Work to complete:
Please answer these questions from the text below on computing changes for irreversible processes.
(a) What condition defines a free expansion?
(b) Compared with the actual path, how do the heat transferred and work done generally turn out along the new reversible path?
(c) What is given as an example of a condition on where along the path we stopped?

When we use the fundamental relation to compute the change for an irreversible process, what we generally do is find a different path, a reversible path with the same endpoints, where we can use our nicer equations for reversible processes, such as $dS = \frac{dQ}{T}$, and integrate along that instead. Since heat and work are path dependent quantities, the amount of heat transferred and work done will generally be different along this new path to what they were on the true/actual path, but that is fine provided we have enough information to compute our integrals and end up in the right place.

How do we know we got to the correct end state if we were integrating along a totally different path? Well, our original path will have been defined by some set of constraints; to take your example, a free expansion is defined by the condition that $dU=0$. We will also have some conditions on where along that path we stopped, e.g. the final volume $V_f$. Now the original path was a 1d line in the state space of our system and our end condition gives us where on that line we finish, so the constrains and the end condition must be enough to tell us where the end point is; it is the point where all the constrains and the end condition are satisfied. So now to find whatever other thermodynamic quantities, not already specified, that we desire, we find a reversible path where all these conditions are true somewhere and integrate to that point.

Data:
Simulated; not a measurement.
{"formula": "LaAu2Zn2", "space_group": "I4/mmm", "property": "relaxed structure and formation energy", "method": {"name": "r²SCAN", "program": "our DFT code", "known_error": "On alloys and other crystals with few anions or none in our tests, it missed measured formation enthalpies by 0.05 eV per atom and volumes by 1.5% on average. Its competing phases and elements may have used any of our builds. Put on one zero, their energies agreed within 0.13 meV per atom in nine of ten, but about one magnetic run in fifty ended in another state."}, "notes": ["A learned potential took the relaxation's first steps, and DFT finished it. No distortion of lower symmetry was looked for, except any that an order of spins or orbitals brings, so the crystal may be unstable against one.", "The values with spin–orbit coupling rest on a further run, with no atom moved. All the others leave it out. In our tests on six compounds, our DFT code and VASP differed by 0.01 eV per atom on average in the coupling's effect on the formation energy.", "The hull is built from a list of measured and predicted phases of these elements, in the same method. Most of those were relaxed by a learned potential and then loosely by DFT, which in a few left the potential's cell as it was.", "In our tests the cohesive energies of 22 transition metals missed by 0.4 eV per atom on average, and a compound carries its elements' errors in proportion.", "The states at the Fermi level are averaged over about 0.1 eV.", "The formation energy is relative to double hcp La, fcc Au and hcp Zn.", "Our list of phases has no other structure of this formula, so none was compared."], "structure": {"cell": {"a": 4.158, "c": 12.065}, "sites": [["La", "2a", 0, 0, 0], ["Au", "4e", 0, 0, 0.3833], ["Zn", "4d", 0, 0.5, 0.25]], "relaxed_in": "r²SCAN", "before_relaxation": {"source": "a calculated one from the Open Quantum Materials Database", "space_group": "I4/mmm", "cell": {"a": 4.183, "c": 12.181}, "sites": [["La", "2a", 0, 0, 0], ["Au", "4e", 0, 0, 0.3846], ["Zn", "4d", 0, 0.5, 0.25]]}}, "values": {"formation_energy_eV_per_atom": -0.621, "energy_above_hull_meV_per_atom": 1, "cohesive_energy_eV_per_atom": 3.36, "band_gap_eV": 0.0, "states_at_fermi_level_per_eV_per_atom": 0.57, "unenhanced_sommerfeld_coefficient_mJ_per_K2_per_mol_of_atoms": 1.34, "density_g_per_cm3": 10.56, "volume_Å3_per_atom": 20.86, "magnetic_order": "none", "formation_energy_with_spin_orbit_eV_per_atom": -0.642, "band_gap_with_spin_orbit_eV": 0.0, "states_at_fermi_level_with_spin_orbit_per_eV_per_atom": 0.57, "dimensions_of_bonding": 3, "is_polar": false, "nearest_neighbours_Å": {"Au–Zn": 2.63, "La–Au": 3.26}, "neighbours": {"La": "8 Au at 3.26 Å and 8 Zn at 3.66 Å", "Au": "4 Zn at 2.63 Å, 1 Au at 2.82 Å and 4 La at 3.26 Å", "Zn": "4 Au at 2.63 Å, 4 Zn at 2.94 Å and 4 La at 3.66 Å"}, "lowest_mixture_of_other_formulas": [{"formula": "La3Au5Zn6", "space_group": "Immm", "share_of_atoms": 0.688, "formation_energy_eV_per_atom": -0.622, "structure_is_by_analogy": true}, {"formula": "La2Au6Zn3", "space_group": "R-3c", "share_of_atoms": 0.27, "formation_energy_eV_per_atom": -0.661, "structure_is_by_analogy": true}, {"formula": "LaAu2Zn9", "space_group": "I4_1/amd", "share_of_atoms": 0.042, "formation_energy_eV_per_atom": -0.356, "structure_is_from": "Alexandria"}], "energy_above_that_mixture_meV_per_atom": 1}, "notes_on_the_results": {"notes": ["The relaxed crystal is itself among the listed phases, one from OQMD.", "No lower state came from starting with parallel or opposed spins."]}, "run_times": {"relaxation_and_ground_state": ["The learned potential PET-MAD, first guess at the structure, which DFT may not use (5 atoms): 11 s on 4 vCPUs (Intel Xeon).", "Our DFT code, r²SCAN single point, 8 runs: from 5 s (5 atoms, 288 k-points, light settings) to 11 s (10 atoms, 144 k-points, spin-polarised, light settings) on 4 vCPUs (AMD EPYC), summing to 63 s.", "Our DFT code, r²SCAN single point (10 atoms, 144 k-points, spin-polarised, light settings): 6 s on 16 vCPUs (AMD EPYC).", "Our DFT code, r²SCAN relaxation, 2 runs (5 atoms, 6 steps): 9 s (400 k-points) and 16 s (864 k-points) on 4 vCPUs (AMD EPYC).", "Our DFT code, r²SCAN single point with band energies (5 atoms, 400 k-points, bands at 184 k-points): 10 s on 4 vCPUs (AMD EPYC).", "Our DFT code, r²SCAN single point with density of states (5 atoms, 243 k-points, 1,944-point k-mesh for the density of states): 10 s on 4 vCPUs (AMD EPYC).", "Our DFT code, r²SCAN+SOC single point with density of states (5 atoms, 243 k-points, 1,944-point k-mesh for the density of states): 11 s on 16 vCPUs (AMD EPYC).", "Together these used 12 vCPU-minutes."]}}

Output below:
(a) The condition that dU = 0.
(b) They will generally be different.
(c) The final volume, V_f.